With Speed and Twister, Jan de Bont Blew Up the ’90s Blockbuster

Is Jan de Bont the most ’90s director in American cinema? There are movie stars who feel very much a product of a particular decade, even if they started earlier or continued to work on less high-profile projects later. But due to the nature of how movies make demands on directors’ time, it’s relatively rare to come across a filmmaker so clearly rooted in a single ten-year period. Either they have a single, unequaled breakout that’s more year than era, or their career extends beyond the cycle of a decade. De Bont, however, has a filmography so finely tuned to the 1990s that it feels almost calculated.
Jan de Bont came up as a cinematographer, working on dawn-of-the-’90s action pictures like Die Hard (ahead of its time in 1988) and The Hunt for Red October, plus Black Rain for Ridley Scott and Basic Instinct for Paul Verhoeven. Then he made his feature directorial debut with Speed, the perfect choice for the latest-and-greatest Die Hard-on-a-whatever knockoff, and followed it up with Twister, ushering in a new era of CG-augmented disaster pictures. He then hit a stumbling block with Speed 2 before directing the 1999 remake of The Haunting and the 2003 Tomb Raider sequel. Then he more or less bowed out of the industry – no more cinematographer or directing credits over the past 21 years.

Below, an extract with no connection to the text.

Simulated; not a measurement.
{"formula": "MgZn3S4", "space_group": "Pm", "property": "quasiparticle band gap", "method": {"name": "G₀W₀ from r²SCAN, without phonons or spin–orbit coupling, but for the values that name the coupling", "program": "dft", "known_error": "In our tests on 44 semiconductors without heavy atoms, none an oxide, G₀W₀ from r²SCAN missed the measured band gap by 0.15 eV on average, and was more often too wide."}, "notes": ["For the gap with spin–orbit coupling, each band edge is moved as the coupling moves it in r²SCAN.", "Excitons absorb light below this gap: by some tens of meV in a covalent semiconductor, by up to several tenths of an eV in an oxide, and by 1 to 4 eV where molecular ions or separate groups, such as NO₂⁻ or VO₄³⁻, hold them.", "The DFT code gives the quasiparticle levels, and our own scripts extrapolate them in plane waves and k-points and interpolate them onto a denser mesh of k-points."], "structure": {"cell": {"a": 6.308, "b": 3.856, "c": 6.694, "beta": 90.03}, "sites": [["Mg", "1a", 0, 0, 0], ["Zn", "1a", 0.4992, 0, 0.6632], ["Zn", "1b", 0.4993, 0.5, 0.17], ["Zn", "1b", 1, 0.5, 0.5004], ["S", "1a", 0.1276, 0, 0.6577], ["S", "1a", 0.6125, 0, 0.9988], ["S", "1b", 0.1301, 0.5, 0.1768], ["S", "1b", 0.6271, 0.5, 0.5006]], "relaxed_in": "r²SCAN", "starting_structure": "a calculated one from the Alexandria database"}, "values": {"band_gap_eV": 4.01, "gap_type": "direct", "valence_top_at": "Γ", "conduction_bottom_at": "Γ", "least_direct_gap_eV": 4.01, "numerical_error_eV": 0.06, "quasiparticle_weight_at_valence_top": 0.78, "quasiparticle_weight_at_conduction_bottom": 0.82, "gap_between_the_same_states_in_r²SCAN_eV": 2.94, "gap_between_the_same_states_with_bare_exchange_eV": 10.2, "band_gap_with_spin_orbit_eV": 3.99, "least_direct_gap_with_spin_orbit_eV": 3.99}, "measured": ["Measured on Zn0.75Mg0.25S (alloy, P63mc): band gap 3.95 eV (film, 300 K, optical transmission)."], "ground_state": {"method": "r²SCAN", "program": "dft", "energy_above_hull_meV_per_atom": 19, "band_gap_eV": 2.94, "magnetic_order": "none"}, "notes_on_the_results": {"notes": ["On 40 k-points, with the screening and the empty bands cut off at 100 eV, G₀W₀'s gap is an unconverged 3.96 eV. Extrapolating the mesh, from 16 and 40 points, changes that by +0.01 eV. Extrapolating the basis, by runs with harder PAW files and cutoffs of up to 260 eV on a coarser mesh, and by a remainder that is fitted to higher cutoffs in small cells, changes it by +0.04 eV. The numerical error is about ±0.06 eV, mostly from the basis.", "Spin–orbit coupling changes r²SCAN's gap by under 0.02 eV."]}, "run_times": {"this_property": ["G₀W₀@r²SCAN quasiparticle energies with their ground state, 4 runs (8 atoms): from 8 s (4 k-points, 405 bands, 100 eV screening cutoff) to 48 s (4 k-points, 831 bands, 165 eV screening cutoff) on 4 vCPUs (Intel Xeon), summing to 2.0 min.", "G₀W₀@r²SCAN quasiparticle energies with their ground state, 2 runs (8 atoms): 36 s (4 k-points, 1,597 bands, 260 eV screening cutoff) and 70 s (40 k-points, 405 bands, 100 eV screening cutoff) on 16 vCPUs (Intel Xeon).", "r²SCAN single point with band energies (8 atoms, 54 k-points, bands at 17 k-points): 11 s on 4 vCPUs (Intel Xeon).", "r²SCAN+SOC single point with band energies (8 atoms, 54 k-points, with a search for the band edges over many further k-points): 9 s on 16 vCPUs (Intel Xeon).", "Together these used 39 vCPU-minutes."]}}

Despite four big-budget studio movies to his name, it’s difficult to zero in on a distinct de Bont style, not least because that involves remembering anything about Lara Croft: Tomb Raider – The Cradle of Life. (It’s the more respectable Indiana Jones rip-off of the two Angelina Jolie/Lara Croft movies, and therefore the less fun one, though Roger Ebert was a fan.) But Speed and Twister both feel like a particular moment in the history of summer movies, one commemorated this summer by a thirtieth anniversary for the former and a sorta-legacy sequel for the latter.
Speed may yet inspire a return of its own; Keanu Reeves and Sandra Bullock are arguably more popular now than they were back in 1994, and its recent birthday inspired a flood of appreciation for its status as a genre classic. To tell the story of a classic struggle between man and bomb on bus that explodes if bus goes under 50 miles per hour, De Bont’s direction combines slickness and velocity. It’s a more classically assembled than the music-video style of Tony Scott or Michael Bay, whose Bad Boys came out less than a year later with a soundalike score by the same composer, forever linking the two series despite a relative lack of common ground. Yet Speed also moves like a rocket – it’s a Die Hard riff that does another mini Die Hard riff as its exposition! Some of that is down to an unusually tight action-movie screenplay from Graham Yost. But de Bont gives the movie a sleekness that even the proper Die Hard movies are missing – largely by design, given their rough-and-tumble regular-cop hero, compared to Speed’s aerodynamic supercop. But it still felt like a breakthrough in American action-movie style, rather than a cynical amp-up. Or maybe it was more of an apex – for the proper 1990s, at least. (Reeves was at the forefront of another change at the decade’s close with The Matrix.)